■ Task statement
Both the line below containing "When γ-silver sulfide" and the line containing "We ran PBE0@PBE on ordered", along with every line between them, should be repeated exactly; no other line belongs in the answer.

■ Input data
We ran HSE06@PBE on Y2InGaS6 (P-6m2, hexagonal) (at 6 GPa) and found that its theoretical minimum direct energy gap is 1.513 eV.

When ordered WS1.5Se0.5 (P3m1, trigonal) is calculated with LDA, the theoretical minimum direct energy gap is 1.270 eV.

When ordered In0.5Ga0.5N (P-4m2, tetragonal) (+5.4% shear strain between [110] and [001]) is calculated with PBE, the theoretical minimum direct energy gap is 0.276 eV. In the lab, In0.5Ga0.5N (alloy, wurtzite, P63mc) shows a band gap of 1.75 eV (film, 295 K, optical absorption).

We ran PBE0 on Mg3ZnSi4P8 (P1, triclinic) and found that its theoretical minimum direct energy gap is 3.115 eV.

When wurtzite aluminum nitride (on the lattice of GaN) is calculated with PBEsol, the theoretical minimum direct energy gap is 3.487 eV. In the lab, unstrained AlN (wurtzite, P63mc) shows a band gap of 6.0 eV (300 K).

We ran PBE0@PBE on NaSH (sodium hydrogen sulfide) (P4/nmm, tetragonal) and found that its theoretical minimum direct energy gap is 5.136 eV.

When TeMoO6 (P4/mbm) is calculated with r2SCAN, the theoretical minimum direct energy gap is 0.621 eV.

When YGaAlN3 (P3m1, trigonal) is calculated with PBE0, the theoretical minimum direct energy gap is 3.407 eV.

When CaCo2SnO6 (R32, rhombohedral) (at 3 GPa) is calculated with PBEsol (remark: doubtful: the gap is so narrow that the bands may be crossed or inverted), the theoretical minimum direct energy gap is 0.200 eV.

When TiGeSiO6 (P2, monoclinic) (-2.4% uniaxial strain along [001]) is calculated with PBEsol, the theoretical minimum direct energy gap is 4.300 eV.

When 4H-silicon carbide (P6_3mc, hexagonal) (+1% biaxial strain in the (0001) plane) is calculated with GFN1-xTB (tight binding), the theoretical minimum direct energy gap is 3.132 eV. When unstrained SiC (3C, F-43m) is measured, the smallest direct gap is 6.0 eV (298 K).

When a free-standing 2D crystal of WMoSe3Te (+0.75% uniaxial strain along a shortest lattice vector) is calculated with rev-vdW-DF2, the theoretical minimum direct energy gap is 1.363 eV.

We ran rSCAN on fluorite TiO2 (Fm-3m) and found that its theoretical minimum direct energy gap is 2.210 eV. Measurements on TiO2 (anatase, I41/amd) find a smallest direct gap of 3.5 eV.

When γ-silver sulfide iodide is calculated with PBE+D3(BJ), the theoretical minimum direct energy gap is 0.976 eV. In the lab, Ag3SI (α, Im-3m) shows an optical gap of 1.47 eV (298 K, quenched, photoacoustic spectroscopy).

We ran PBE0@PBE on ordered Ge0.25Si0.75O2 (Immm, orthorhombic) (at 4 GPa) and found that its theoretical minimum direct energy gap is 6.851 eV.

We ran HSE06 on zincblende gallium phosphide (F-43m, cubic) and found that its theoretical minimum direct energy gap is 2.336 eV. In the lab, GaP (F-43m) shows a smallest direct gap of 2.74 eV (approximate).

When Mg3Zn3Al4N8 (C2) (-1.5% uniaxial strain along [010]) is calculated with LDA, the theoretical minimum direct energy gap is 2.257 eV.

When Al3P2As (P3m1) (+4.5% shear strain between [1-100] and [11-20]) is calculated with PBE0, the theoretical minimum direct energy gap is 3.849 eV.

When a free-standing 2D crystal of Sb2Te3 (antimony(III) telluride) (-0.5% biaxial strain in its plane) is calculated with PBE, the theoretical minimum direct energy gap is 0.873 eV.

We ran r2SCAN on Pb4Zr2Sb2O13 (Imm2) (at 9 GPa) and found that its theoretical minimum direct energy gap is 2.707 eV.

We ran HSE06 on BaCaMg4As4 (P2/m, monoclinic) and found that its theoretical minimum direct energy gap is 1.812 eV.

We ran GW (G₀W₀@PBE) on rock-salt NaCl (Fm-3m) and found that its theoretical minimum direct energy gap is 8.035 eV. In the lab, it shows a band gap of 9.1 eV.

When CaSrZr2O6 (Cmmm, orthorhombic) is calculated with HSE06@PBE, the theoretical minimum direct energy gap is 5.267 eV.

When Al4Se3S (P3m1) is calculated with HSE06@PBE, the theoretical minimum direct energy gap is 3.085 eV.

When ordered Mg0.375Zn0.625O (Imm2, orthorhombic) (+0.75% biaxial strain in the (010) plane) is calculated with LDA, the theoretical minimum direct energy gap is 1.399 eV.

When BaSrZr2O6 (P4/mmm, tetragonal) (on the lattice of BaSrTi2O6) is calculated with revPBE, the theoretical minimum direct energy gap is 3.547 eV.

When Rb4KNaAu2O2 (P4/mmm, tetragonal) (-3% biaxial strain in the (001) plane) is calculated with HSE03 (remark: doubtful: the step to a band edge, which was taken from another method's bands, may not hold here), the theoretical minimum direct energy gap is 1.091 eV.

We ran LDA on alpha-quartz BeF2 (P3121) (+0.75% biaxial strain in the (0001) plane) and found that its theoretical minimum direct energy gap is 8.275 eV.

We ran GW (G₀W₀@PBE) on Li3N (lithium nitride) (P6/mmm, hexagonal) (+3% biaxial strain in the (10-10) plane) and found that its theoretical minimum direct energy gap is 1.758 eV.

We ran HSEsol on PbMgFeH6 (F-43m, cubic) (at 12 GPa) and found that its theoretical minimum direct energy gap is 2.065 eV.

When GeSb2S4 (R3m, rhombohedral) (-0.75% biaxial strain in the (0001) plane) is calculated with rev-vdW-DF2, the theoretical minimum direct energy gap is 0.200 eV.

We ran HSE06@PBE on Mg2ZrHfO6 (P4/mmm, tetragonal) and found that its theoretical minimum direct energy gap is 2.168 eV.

■ Result
When γ-silver sulfide iodide is calculated with PBE+D3(BJ), the theoretical minimum direct energy gap is 0.976 eV. In the lab, Ag3SI (α, Im-3m) shows an optical gap of 1.47 eV (298 K, quenched, photoacoustic spectroscopy).

We ran PBE0@PBE on ordered Ge0.25Si0.75O2 (Immm, orthorhombic) (at 4 GPa) and found that its theoretical minimum direct energy gap is 6.851 eV.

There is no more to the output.